Q&A

Question

In Guideline 31 of the “guidelines on the valuation of technical provisions” the following is stated:

“1.67. Insurance and reinsurance undertakings should allocate overhead expenses to existing and future business on a consistent basis over time, and should only change the basis of allocation if a new approach better reflects the current situation.”



In Article 31 of the delegated acts, no reference is made to the split between "existing and future business". Instead in article 31 of the delegated acts the following is stated "Overhead expenses shall be allocated in a realistic and objective manner and on a consistent basis over time to the parts of the best estimate to which they relate."



Can you confirm that guideline 31 of the “guidelines on the valuation of technical provisions” and  article 31 of the delegated acts have the same intention and meaning, that is that expenses should be allocated to the existing and future business in a consistent fashion?

If they have not the same intention or meaning, what is meant by guideline 31 in respect to “existing and future business”?

If they do have the same intention and meaning: Does this mean that all expenses  (fixed and variable) which are allocated to future business should not be included in the valuation of the existing business?

If the answer is “no”: how should expenses which are allocated to future business be valued within the technical provisions?



Further we assume that the definition of future business is new business that will be written in the future (and which is not within the contract boundary of the business as at valuation date).

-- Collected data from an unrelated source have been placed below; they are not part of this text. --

Calculations on chalcopyrite magnesium germanium phosphide (+1% equibiaxial strain in (001)) with PBEsol yield a reciprocal of the direction-averaged inverse hole effective mass of 0.266 m0, a median of the energy distribution of optical transitions of 4.079 eV, a strain energy of 0.934 meV per atom and an average in-plane normal stress (+ tensile, − compressive) of 0.697 GPa.

Calculations on SnAl4SiTe2 in I-4 with mBEEF yield a reciprocal of the direction-averaged inverse hole effective mass of 0.261 m0.

Calculations on K3SeO4F in P-43m with r2SCAN (remark: doubtful: two programs disagree under PBEsol) yield a reciprocal of the direction-averaged inverse hole effective mass of 5.339 m0.

With r2SCAN+SOC, we obtain for BaSrHfS4 in Cmmm (+0.5% biaxial strain in the (001) plane) (remark: doubtful) a reciprocal of the direction-averaged inverse hole effective mass of 0.890 m0.

With r2SCAN, we obtain for NbYSrBaO6 in I-4 (remark: doubtful: two programs disagree under PBEsol) a reciprocal of the direction-averaged inverse hole effective mass of 3.105 m0.

With LDA, we obtain for C6H8B2Te4 in P-1 a reciprocal of the direction-averaged inverse hole effective mass of 1.523 m0.

With LDA, we obtain for C6H6INO in P21 (at a pressure of 0.5 GPa) a reciprocal of the direction-averaged inverse hole effective mass of 1.525 m0.

Calculations on C22H12S2 in P21 with r2SCAN+D4 yield a reciprocal of the direction-averaged inverse hole effective mass of 1.763 m0.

Computed values

BaGa₂GeO₆ (R-3)
functional: DFT (PBEsol)
B0: 112 GPa

BaCaSc₄O₈ (F-43m)
functional: SevenNet-0 (machine-learned potential)
B0: 123 GPa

Simulation summary

* Rh3Cu in C2/m: HSE06 DOS within ~0.4 eV of E_F 0.869 states/eV per atom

Crystal; Symmetry; Case; Functional; Remark; Result
CuGa2; No. 225; -; r2SCAN+rVV10; -; net magnetization 0.00 μ_B/atom
MgCdS2; No. 160; -; r2SCAN with the gap of HSE06, with independent particles; -; "highest principal refractive index n_max (λ → ∞) 2.41; WDD single-effective-oscillator energy E_o 6.2 eV"
Li2O2; P-62m; -; r2SCAN; -; "shear modulus 47 GPa; Young's modulus E 119 GPa"
BaLaCu2O6; No. 225; -; r2SCAN; -; "smallest principal plasma frequency ħω_p 4.47 eV; ω_p,mid/ω_p,max (principal values) 1; fraction of incident solar radiation absorbed by a flat surface 38 %; visible light transmission (VLT) at 10 nm film thickness 49 %; plasmonic figure of merit −ε′/ε″ at 633 nm 0.57; reflectivity at 633 nm 56 %"
Ga3AlN4; Pm; -; Boltzmann equation in r2SCAN; -; "Wigner coherence term as a fraction of the total lattice thermal conductivity at 300 K (r2SCAN, Boltzmann transport) 0.00 %; max/min LTC anisotropy at 300 K (DFT-r2SCAN + BTE) 1.30; κ_lat along the lowest-conductivity axis (T = 300 K, BTE, r²SCAN) 126.38 W/(m·K); average relative linewidth ⟨Γ/ω⟩ at 300 K from the r2SCAN phonon Boltzmann equation 0.30 %; isotropic average of the lattice thermal conductivity tensor at 300 K (Boltzmann transport, r2SCAN meta-GGA) 141.24 W/(m·K); average lattice thermal conductivity at 300 K for a grain size of 20 nm (r2SCAN) 13.1 W/(m·K)"
Rh3Zn2Si; No. 164; spin-orbit: if heavy; r2SCAN; -; "phonon-limited resistivity at 300 K along the most conductive direction (r2SCAN, with any spin-orbit correction) 4.48 μΩ·cm; resistivity anisotropy ρ_max/ρ_min (r2SCAN, with any spin-orbit correction) 2.45; ρ_ph(77 K) from Ziman's resistivity formula 0.82 μΩ·cm; phonon-limited TCR at 300 K (r2SCAN, including any SOC correction) 0.370 % per K; Drude relaxation time at 300 K (r2SCAN, with any spin-orbit correction) 41.6 fs; plasma energy ħω_p calculated with r2SCAN, including any SOC shift 4.59 eV"
ZnPt4S5; No. 119; (107) surface plane; r2SCAN; may be polar; E_surf 0.96 J/m^2
Ba2Sr3P3H; No. 12; -; r2SCAN; -; calculated min. direct gap 1.53 eV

Compound & System & Method & Remark & (-1/-2) charge transition level above the VBM of 4H-SiC [eV] & Thermodynamic charge-transition level ε(-1/-2) below the conduction-band minimum of 4H-SiC [eV] & E$_t$ − E$_v$ (-1/-2), a-SiO$_2$ [eV] & Energy from the -1/-2 transition level up to the amorphous SiO$_2$ CBM [eV] \\
\hline
near-interface oxygen vacancy at SiO$_2$/4H-SiC(11$\bar{2}$0) & within a-SiO$_2$, 1.7 Å beyond interface 2, first shell of 2 Si & HSE06 hybrid DFT & one site in one model; one charge is only metastable; the carrier is trapped on other atoms nearby; the defect moves or rebonds away from this site; this method missed its lab check & 3.73 & -0.60 & 5.88 & 1.60 \\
Task: estimate the HSE06 result for trigonal Ni2CuIn2 (P-3m1, #164) (remark: doubtful: it includes the strain energy of another functional's geometry).
Answer: enthalpy of formation -0.1 eV atom⁻¹

Task: estimate the HISS result for monoclinic Ca2Cu2Sn (C2/c, #15).
Answer: D(E) averaged from about 0.4 eV below to about 0.4 eV above E_F 0.241 states/eV per atom

Q: What does HSE06 give for the cubic TaNbW2 (110) surface (Fm-3m, #225) (11.3 Å thick film) (remark: doubtful: it includes the strain energy of another functional's geometry)?
A: The surface energy σ is 3.1 J m⁻².

Q: What does PBEsol give for neutral Va(Te) (next to 1 Pt and 2 V) in a sheet of PtV2Te6 (pure-element reservoirs, 27-atom supercell)?
A: The formation energy E_f is 1.4 eV.

Q: What does r2SCAN give for NaRhF6 (Fm-3m)?
A: The net magnetic moment μ is 0.2 μB per atom.

Q: What does r2SCAN give for the monoclinic SrPdIn4 (100) surface (P21/m, #11) (13.2 Å thick film)?
A: The D(E) averaged from about 0.2 eV below to about 0.2 eV above E_F is 0.403 states/eV per atom.

Task: estimate the HSE06 result for Sc substituting for Sr in SrMgH4 (Cmc21) (1 in 8).
Answer: calculated maximum gap around the Fermi energy 2.585 eV, calculated electronic gap between occupied and empty levels 0.898 eV, cell spin magnetic moment 1 μB and largest local spin magnetic moment μ_spin 0.462 μB

Task: estimate the B3PW91 result for tetragonal Cs3ReO4 (I-42m, #121).
Answer: calculated maximum gap around the Fermi energy 3.490 eV and calculated electronic gap between occupied and empty levels 3.490 eV

Q: What does PET-MAD-S 1.6 (machine-learned potential) give for In(Ga) (site 1 of 4) in monoclinic Ga2AlNP2 (Cm, #8) (substitution level 1/12)?
A: The substitution energy is 0.2 eV.

Task: estimate the optB88-vdW result for tetragonal Cu2PtNiAl4 (P4/mmm, #123) (remark: doubtful: it includes the strain energy of another functional's geometry).
Answer: excess enthalpy over a mechanical mixture of P4/mmm Pt3NiAl4 and P4/mmm Cu3NiAl4 -27.56 meV per atom

Task: estimate the PBEsol result for a neutral Ga vacancy (4-fold site) in La2Ir4CuGa3 (P-4m2) (30-atom cell).
Answer: D(E) averaged from about 0.4 eV below to about 0.4 eV above E_F 0.540 states/eV per atom

Task: estimate the PBEsol result for a (10-10)-oriented film of AgTl2VCl6 (about 12 Å thick, orientation given in the ordered crystal's axes, with iodine in place of the outermost chlorine).
Answer: D(E) averaged from about 0.2 eV below to about 0.2 eV above E_F 0.683 states/eV per atom, spin polarisation near the Fermi level 100 % and largest local spin magnetic moment μ_spin 1.793 μB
| Compound | Space group | Case | Method | Remark | Result |
|---|---|---|---|---|---|
| V3Cu2 | I4/mmm | nickel replacing copper, substituted fraction x = 1/10 | HSE06 | - | electronic DOS in a window of about ±0.4 eV centered on the Fermi energy 0.524 states/eV per atom |
| LaRhPdGa2 | I-4m2 | - | HSE06 | - | electronic DOS in a window of about ±0.4 eV centered on the Fermi energy 0.462 states/eV per atom |
| Ni6AuIn4Bi | P-6m2 | lead replacing indium (site 2 of 3), substituted fraction x = 1/12 | BEEF-vdW | - | electronic DOS in a window of about ±0.4 eV centered on the Fermi energy 0.608 states/eV per atom |
| Y8Pt3PSe4 | R-3m | lead replacing platinum, substituted fraction x = 1/6 | MS-PBEl | - | electronic DOS in a window of about ±0.4 eV centered on the Fermi energy 0.573 states/eV per atom |
| Sc3Pd4Ag | R-3m | cobalt replacing palladium (next to 3 Ag, 6 Pd and 5 Sc), substituted fraction x = 1/16 | WC | - | electronic DOS in a window of about ±0.4 eV centered on the Fermi energy 0.624 states/eV per atom |
| (110)-oriented BaCa3Ge2 surface | Pmc21 | 8.6-Å-thick slab | optPBE-vdW | - | electron affinity χ 2.56 eV |
| PbMn2O6 | P-31m | Al substituting for Mn, 1 in 6 | PBEsol | not the ground state | length of lattice vector a 4.917 Å; lattice constant c 4.580 Å; average nearest-neighbor distance at the 6-coordinate dopant site 1.881 Å; relative change in mean atomic volume -1.416 % |
| Al5As3Sb2 | Cm | Sn substituting for Sb, 1 in 6 | mBJ | doubtful: the moment doesn't fit the electron count, so bands are partly filled on this k-mesh | computed largest gap near EF 0.663 eV; computed gap between the highest occupied and lowest unoccupied levels 0.000 eV |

Simulation summary

When BaAcTe$_{2}$ (R-3m) is calculated with r²SCAN+rVV10, the volume is 39.6 Å³/atom. We ran r2SCAN on CaYNi2O4 (P4/mmm) and found that its volume is 11.4 Å³/atom. When TlHCO$_{2}$ (C2/c) is calculated with r2SCAN, the volume is 17.0 Å³/atom. We ran r2SCAN on K2Dy4Cu4S9 (C2/m) and found that its volume is 21.1 Å³/atom. In the lab, it shows a volume of 21.20 Å³/atom (diffraction). When Ti$_{5}$AlC$_{3}$H (R3m) is calculated with r²SCAN+rVV10, the volume is 11.7 Å³/atom. When TiTaRu$_{2}$ (Fm-3m) is calculated with r2SCAN, the volume is 15.1 Å³/atom. When SrAuAl (P2$_{1}$3) is calculated with r2SCAN, the volume is 26.5 Å³/atom. When PbP$_{2}$O$_{6}$ (P2$_{1}$/c) is calculated with r2SCAN, the volume is 14.2 Å³/atom. In the lab, it shows a volume of 13.91 Å³/atom (diffraction). When La$_{3}$Pt$_{4}$Zn$_{4}$ (Immm) is calculated with r2SCAN, the volume is 20.4 Å³/atom. When Nb$_{4}$C$_{3}$H (Pm-3m) is calculated with r2SCAN, the volume is 11.0 Å³/atom. We ran HSE06 on NaYO$_{2}$ (P6$_{3}$/mmc) and found that its volume is 14.0 Å³/atom. In the lab, NaYO2 (C2/c) shows a volume of 13.62 Å³/atom (diffraction). We ran r2SCAN on CaRh$_{2}$Si$_{2}$ (I4/mmm) and found that its volume is 16.6 Å³/atom. When CuP$_{2}$ (P2$_{1}$/c) is calculated with r2SCAN, the volume is 16.0 Å³/atom. In the lab, it shows a volume of 16.14 Å³/atom (diffraction). When Lu$_{2}$CdS$_{4}$ (Fd-3m) is calculated with r²SCAN+rVV10, the volume is 23.9 Å³/atom. Experimentally, Lu2CdS4 (Fd-3m) has a volume of 23.41 Å³/atom (diffraction). We ran r2SCAN on SrLaNi4P4 (Cmmm) and found that its volume is 16.4 Å³/atom. When RbBiO$_{2}$ (Ima2) is calculated with r2SCAN, the volume is 23.4 Å³/atom. We ran r2SCAN on Rb$_{3}$ScP$_{2}$ (Ibam) and found that its volume is 34.9 Å³/atom. When Sr$_{2}$SF$_{2}$ (P-3m1) is calculated with optB86b-vdW, the volume is 20.5 Å³/atom. When LiTi$_{2}$S$_{4}$ (C2/m) is calculated with r2SCAN, the volume is 18.0 Å³/atom. We ran r2SCAN on YCu3Al2 (Cmmm) and found that its volume is 15.7 Å³/atom. When MgAl$_{2}$Ge$_{2}$ (P-3m1) is calculated with PBEsol, the volume is 19.5 Å³/atom. When Ra2LaI2Br5 (P21/m) is calculated with r²SCAN+rVV10, the volume is 36.8 Å³/atom. We ran r2SCAN on LaOsPO (P4/nmm) and found that its volume is 17.5 Å³/atom. We ran r2SCAN on ScVC$_{2}$ (R-3m) and found that its volume is 10.4 Å³/atom. We ran r²SCAN+rVV10 on SrAsBr (P2$_{1}$/m) and found that its volume is 27.3 Å³/atom. We ran vdW-DF3-opt2 on AlTe (P63/mmc) and found that its volume is 31.1 Å³/atom. When double perovskite Ba$_{2}$CaTeO$_{6}$ is calculated with r2SCAN, the volume is 14.9 Å³/atom. We ran r²SCAN+rVV10 on ScB (P6$_{3}$/mmc) and found that its volume is 13.7 Å³/atom. We ran r2SCAN on LiAuS (Fddd) and found that its volume is 19.1 Å³/atom. As measured, LiAuS (Fddd) has a volume of 18.69 Å³/atom (153 K, diffraction). We ran r2SCAN on Zr$_{2}$B$_{2}$C (R-3m) and found that its volume is 11.4 Å³/atom. We ran r2SCAN on K$_{2}$GeO$_{2}$S (C2/m) and found that its volume is 21.6 Å³/atom. We ran r2SCAN on Cs$_{2}$RbLuF$_{6}$ (P2$_{1}$/c) and found that its volume is 21.8 Å³/atom.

First-principles data

[MS-B86bl] SrY2S3 (P-3m1), (11-20) face, film 7.9 angstroms in thickness (remark: doubtful: it includes the strain energy of another functional's geometry): surface energy σ = 0.9 J m-2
Computed values

clean (010) face of orthorhombic NiSi (Pnma, shortest axis b), surface Ni atom (bonded to 5 Si, and to Al of the adsorbate; 0.1 Å below the adsorbate-free surface's top heavy atom) beside reacted AlEt3 (split into C4H10Al (on Ni) and C2H5 (on Si)), θ = 0.89 nm⁻² by RPBE ΔSCF on r2SCAN+rVV10 geometries (remark: its lab check passed, but had no case like this; the thin slab distorts; the surface is metastable, as it has a lower form; its calibration, in a metal, may not carry over; other products may be lower) => Ni 2p3/2 BE (vs. EF, one-point calibration to experiment) 853.15 eV
clean NiAl(110) slab, surface Ni atom (bonded to H, 6 Al and 4 Ni, and to Si of the adsorbate; level with the adsorbate-free surface's top heavy atom; one of 2 alike) beside intact adsorbed SiH2(NMe2)2, θ = 1.08 nm⁻² by PBEsol ΔSCF on r2SCAN+rVV10 geometries (remark: its lab check passed, but had no case like this) => Ni 2p3/2 BE (vs. EF, one-point calibration to experiment) 853.33 eV, Ni 2p3/2 CLS relative to the substrate component 0.46 eV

Compound  Space group  Theory  Remark  Result
Ho2Yb7O10  No. 63  r²SCAN  4f levels left out  computed band gap 0.00 eV
InSiTe3  No. 162  r²SCAN+rVV10  -  density 5.58 g/cm³; energy above competing phases -53 meV/atom; cohesive energy 3.29 eV/atom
Simulation summary

We ran r²SCAN on Sr2Ce2O5 in #55 and found that its shear modulus is 41 GPa and its elastic modulus is 108 GPa. When Mo3Au2Si4 in #139 is calculated with r²SCAN, the net spin moment is 0.00 μB per atom. We ran r2SCAN+rVV10 on ReN2H in #186 and found that its shear modulus is 71 GPa and its elastic modulus is 189 GPa. When the (0001) surface of CoVTe2 in #164 (slab: large) is calculated with RPBE, the DFT-RPBE adsorption energy E_ads of H is 0.01 eV, the RPBE adsorption energy of OH is 0.03 eV and the difference in adsorption energy (H minus OH) calculated with the RPBE functional is -0.02 eV. We ran r²SCAN on the (010) surface of Ba2IrO4 in #15 (remark: on (010), next to Ba and O) and found that its H2 dissociation barrier relative to the adsorbed molecule at the r2SCAN level is 0.17 eV, its kinetic barrier to dissociative adsorption of H2 gas with the r2SCAN meta-GGA is 0.06 eV, its r2SCAN final-state (FS) energy of H2 split into neighbouring adsorbates is -0.29 eV and its energy of the H2 dissociation transition state with the r2SCAN functional is 0.06 eV. We ran r2SCAN+rVV10 on BiSb2Te4 in R-3m and found that its mean atomic volume is 32.9 Å³ per atom. We ran r2SCAN+rVV10 on Sr2BeAs2 in #72 and found that its net spin moment is 0.00 μB per atom. We ran HSE on Sr2ZrSnSi2O10 in #33 and found that its mean atomic volume is 14.8 Å³ per atom.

Within r2SCAN+D3(BJ), BaSe2O5 (C2/c) is found to have a hole eff. mass (directional harmonic avg.) of 1.346 m₀. Within hybrid DFT (HSE06), CaNbO4(110) surface (P-1) (3.7 Å film) is found to have a conduction band minimum below the vacuum level of 2.65 eV.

[HSE06 on r²SCAN geometries] a-InGaZnO4 (cooling rate 270 K/ps), O atom (neighbours Zn at 1.93 Å (which has 4 O), Zn at 1.97 Å (3 O), In at 2.01 Å (4 O); 2.52 Å from the defect) at an O vacancy holding one H (charge -1; as H on metal; the missing O was bonded to 2 In, 1 Ga and 1 Zn; nearest metals Zn at 1.8 Å, In at 1.8 Å, Ga at 1.9 Å, In at 2.7 Å and Ga at 3.3 Å) (remark: such values missed their lab check; a learned potential made the glass; it may ionize in a larger cell; metals trap two of the electrons, and in HSE06 such forms are almost never as stable as charge +1; includes a lasting rearrangement of the glass; the sign means little, as η is near 1): C_Q(¹⁷O) = 4.86 MHz, quadrupolar asymmetry parameter η_Q = 0.94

Existing business is the complement: all business within the contract boundary as at the valuation date. Can you confirm that this is the definition which is used in guideline 31?

If the answer is “no”: what is the definition of future business?

EIOPA answer

Guideline 31 is about the allocation of overhead expenses between existing and new business, while Article 31(2) of the Commission Delegated Regulation is about the allocation of overhead expenses to the parts of the best estimate.

The best estimate relates only to the existing business. No expenses (fixed or variable) that are allocated to future business should be included in the best estimate. Future business is new business that will be written in the future and that is not within the contract boundary of the business as at valuation date.